When she dies, Ingrid Newkirk wants her skin to be turned into a leather belt and an umbrella stand to be fashioned from one of her feet. In her will, which she has published online, she asks that her flesh be carved up and grilled on a barbeque and one of her eyes delivered to the Home Office—a reminder, she hopes, that Peta is watching.
After all, Newkirk, who founded Peta (People for the Ethical Treatment of Animals) in March 1980, is no stranger to using grand gestures to make a point. She is the outspoken president of the outlandish organisation, known mostly for its dramatic stunts in the name of animal rights.
“This is a table. It’s an it,” she tells me, pointing at the coffee table in her King’s Cross office. Newkirk was born in England but now lives in the United States. When we meet, she is visiting from her home in Washington, DC. “Animals have gender. And they have sexual interest, which we try to curb… But they’re very much individuals with different personalities and different thoughts and feelings and even psychoses.”
The 75-year-old, who grew up in Britain and India, was studying to be a stockbroker in Maryland when she took a job in an animal shelter. The cruelty she witnessed there—including dogs being kicked and abandoned kittens being killed—convinced her of the need for an organisation dedicated to animal welfare. “I’ve never looked back,” she says.
In 1992, Newkirk led 40 animal rights activists onto a field in Pennsylvania where a pigeon shoot was about to take place. “These poor pigeons were considered pests, when I think humans are probably the pest-iest animals of all.” While people were shooting, the activists ran onto the field, “hoping they would stop”, she recalls. “Luckily, they did. And we opened the boxes, and the pigeons flew away.”
She spent 15 days in prison for the protest. “They had to give us vegan meals in jail, which confused them greatly in Pennsylvania. They said, ‘oh, you don’t eat grapes, do you, because that’s the blood of Christ.’ That was wonderful.”

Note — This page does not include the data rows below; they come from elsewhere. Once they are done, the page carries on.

Computed values

| formula | space group | system | method | remark | result |
|---|---|---|---|---|---|
| tetragonal Ag$_{4}$ZrSe$_{4}$ | I$\bar{4}$2m, no. 121 | n-type carriers | r2SCAN + spin-orbit coupling | - | thermoelectric power at 600 K and a carrier density of 1e+18 cm⁻³ -451 μV/K; thermoelectric power at 600 K and a carrier density of 1e+19 cm⁻³ -258 μV/K; thermoelectric power at 600 K and a carrier density of 1e+20 cm⁻³ -98 μV/K |
| cubic Cs$_{2}$TlBiF$_{6}$ | Fm$\bar{3}$m, no. 225 | n-type carriers | r2SCAN + spin-orbit coupling | - | thermoelectric power at 600 K and a carrier density of 1e+18 cm⁻³ -484 μV/K; thermoelectric power at 600 K and a carrier density of 1e+19 cm⁻³ -289 μV/K; thermoelectric power at 600 K and a carrier density of 1e+20 cm⁻³ -120 μV/K |
| cubic Ba$_{2}$DyBiO$_{6}$ | Fm$\bar{3}$m, no. 225 | n-type carriers | r2SCAN + spin-orbit coupling | - | thermoelectric power at 600 K and a carrier density of 1e+18 cm⁻³ -596 μV/K; thermoelectric power at 600 K and a carrier density of 1e+19 cm⁻³ -399 μV/K; thermoelectric power at 600 K and a carrier density of 1e+20 cm⁻³ -210 μV/K; thermoelectric power at 600 K and a carrier density of 1e+21 cm⁻³ -69 μV/K |
| ThOS | P4/nmm | electrons | HSE06 + spin-orbit coupling | - | thermoelectric power at 600 K and a carrier density of 1e+18 cm⁻³ -485 μV/K; thermoelectric power at 600 K and a carrier density of 1e+19 cm⁻³ -289 μV/K; thermoelectric power at 600 K and a carrier density of 1e+20 cm⁻³ -117 μV/K |
| cubic Cs$_{2}$KYF$_{6}$ | Fm$\bar{3}$m, no. 225 | hole carriers | HSE06 + spin-orbit coupling | The holes are so heavy that they may hop rather than move in bands, which the calculation assumes | thermoelectric power at 600 K and a carrier density of 1e+18 cm⁻³ 926 μV/K; thermoelectric power at 600 K and a carrier density of 1e+19 cm⁻³ 727 μV/K; thermoelectric power at 600 K and a carrier density of 1e+20 cm⁻³ 529 μV/K; thermoelectric power at 600 K and a carrier density of 1e+21 cm⁻³ 331 μV/K |
| monoclinic In$_{2}$Se$_{5}$ | Cc, no. 9 | n-type carriers | r2SCAN + spin-orbit coupling | - | thermoelectric power at 600 K and a carrier density of 1e+18 cm⁻³ -473 μV/K; thermoelectric power at 600 K and a carrier density of 1e+19 cm⁻³ -280 μV/K; thermoelectric power at 600 K and a carrier density of 1e+20 cm⁻³ -127 μV/K; thermoelectric power at 600 K and a carrier density of 1e+21 cm⁻³ -69 μV/K |
| orthorhombic potassium rhodanide | - | n-type carriers | HSE06 + spin-orbit coupling | - | thermoelectric power at 600 K and a carrier density of 1e+18 cm⁻³ -654 μV/K; thermoelectric power at 600 K and a carrier density of 1e+19 cm⁻³ -456 μV/K; thermoelectric power at 600 K and a carrier density of 1e+20 cm⁻³ -265 μV/K; thermoelectric power at 600 K and a carrier density of 1e+21 cm⁻³ -106 μV/K |
| orthorhombic Na$_{2}$AuBi | Cmcm, no. 63 | hole carriers | r2SCAN + spin-orbit coupling | The undoped crystal's own electrons and holes change the coefficient by 10 μV/K or more up to 10¹⁸ per cm³ at 300 K, up to 10¹⁹ at 600 K and up to 10²⁰ at 900 K, and the second set's often at heavier doping and lower temperature too. Those values hang on the gap, and on giving electrons and holes the same relaxation time. r2SCAN usually makes a gap too narrow. HSE06 gives these bands a gap of 0.39 eV | thermoelectric power at 600 K and a carrier density of 1e+18 cm⁻³ 75 μV/K; thermoelectric power at 600 K and a carrier density of 1e+19 cm⁻³ 276 μV/K; thermoelectric power at 600 K and a carrier density of 1e+20 cm⁻³ 191 μV/K; thermoelectric power at 600 K and a carrier density of 1e+21 cm⁻³ 69 μV/K |
| monoclinic Cu$_{2}$CdSnSeS$_{3}$ | Cm, no. 8 | hole carriers | r2SCAN + spin-orbit coupling | The undoped crystal's own electrons and holes change the coefficient by 10 μV/K or more up to 10¹⁸ per cm³ at 300 K, up to 10¹⁹ at 600 K and up to 10²⁰ at 900 K, and the second set's often at heavier doping and lower temperature too. Those values, of which some even have their sign reversed, hang on the gap, and on giving electrons and holes the same relaxation time. r2SCAN usually makes a gap too narrow. HSE06 gives these bands a gap of 0.97 eV | thermoelectric power at 600 K and a carrier density of 1e+18 cm⁻³ -100 μV/K; thermoelectric power at 600 K and a carrier density of 1e+19 cm⁻³ 254 μV/K; thermoelectric power at 600 K and a carrier density of 1e+20 cm⁻³ 301 μV/K; thermoelectric power at 600 K and a carrier density of 1e+21 cm⁻³ 131 μV/K |
| rhombohedral RbLuS$_{2}$ | R$\bar{3}$m, no. 166 | hole carriers | HSE06 + spin-orbit coupling | - | thermoelectric power at 600 K and a carrier density of 1e+18 cm⁻³ 607 μV/K; thermoelectric power at 600 K and a carrier density of 1e+19 cm⁻³ 411 μV/K; thermoelectric power at 600 K and a carrier density of 1e+20 cm⁻³ 228 μV/K; thermoelectric power at 600 K and a carrier density of 1e+21 cm⁻³ 87 μV/K |
| Ca5SnTe6 | C2/m | electrons | r2SCAN + spin-orbit coupling | - | thermoelectric power at 600 K and a carrier density of 1e+18 cm⁻³ -584 μV/K; thermoelectric power at 600 K and a carrier density of 1e+19 cm⁻³ -387 μV/K; thermoelectric power at 600 K and a carrier density of 1e+20 cm⁻³ -197 μV/K; thermoelectric power at 600 K and a carrier density of 1e+21 cm⁻³ -53 μV/K |
| anti-K2NiF4-type Sr$_{4}$P$_{2}$O | - | hole carriers | r2SCAN + spin-orbit coupling | - | thermoelectric power at 600 K and a carrier density of 1e+18 cm⁻³ 701 μV/K; thermoelectric power at 600 K and a carrier density of 1e+19 cm⁻³ 503 μV/K; thermoelectric power at 600 K and a carrier density of 1e+20 cm⁻³ 310 μV/K; thermoelectric power at 600 K and a carrier density of 1e+21 cm⁻³ 138 μV/K |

She was arrested again in 2006, after she and fellow campaigners had occupied Jean-Paul Gaultier’s boutique in Paris, smearing red paint all over the window and themselves to protest his use of fur. Her experience of French jail was much worse than in the US. “It just reeked of urine. It was freezing cold. We were overcrowded... But as we always say, it’s nothing compared to what the animals go through.” Twelve years after Peta’s protest, Jean-Paul Gaultier finally ended the practice.
Banning animal testing—something Labour’s manifesto pledged to phase out—is her current main goal. She is furious about antidepressant trials where scientists place rodents in a water tank and observe how long they keep swimming. Those given an antidepressant tend to give up more slowly.
Newkirk thinks this test is ridiculous. “It’s not going to show you anything in a rat. A rat is not going through a divorce and the loss of a job and needs an antidepressant,” she scoffs.
That tap on the shoulder is Peta’s job. “Getting people’s attention is a must for any social movement,” she says. Newkirk has posed naked while strung up by a meat hook between pig carcasses, and outside Fortnum & Mason with a bloody feeding tube in her mouth to protest foie gras. Her favourite campaign was Peta’s iconic “I’d rather go naked than wear fur”.
“The press wants something sexy or oppressive, confrontational, interesting, amusing,” she says. “We’re stuck with it.”
Is there a risk that an annoying stunt could turn people off the cause? Newkirk certainly doesn’t think so: “Nobody’s going to get an extra car because of Just Stop Oil. Nobody’s going to buy an extra steak because we say, ‘please go vegan,’ while dressed as carrots.”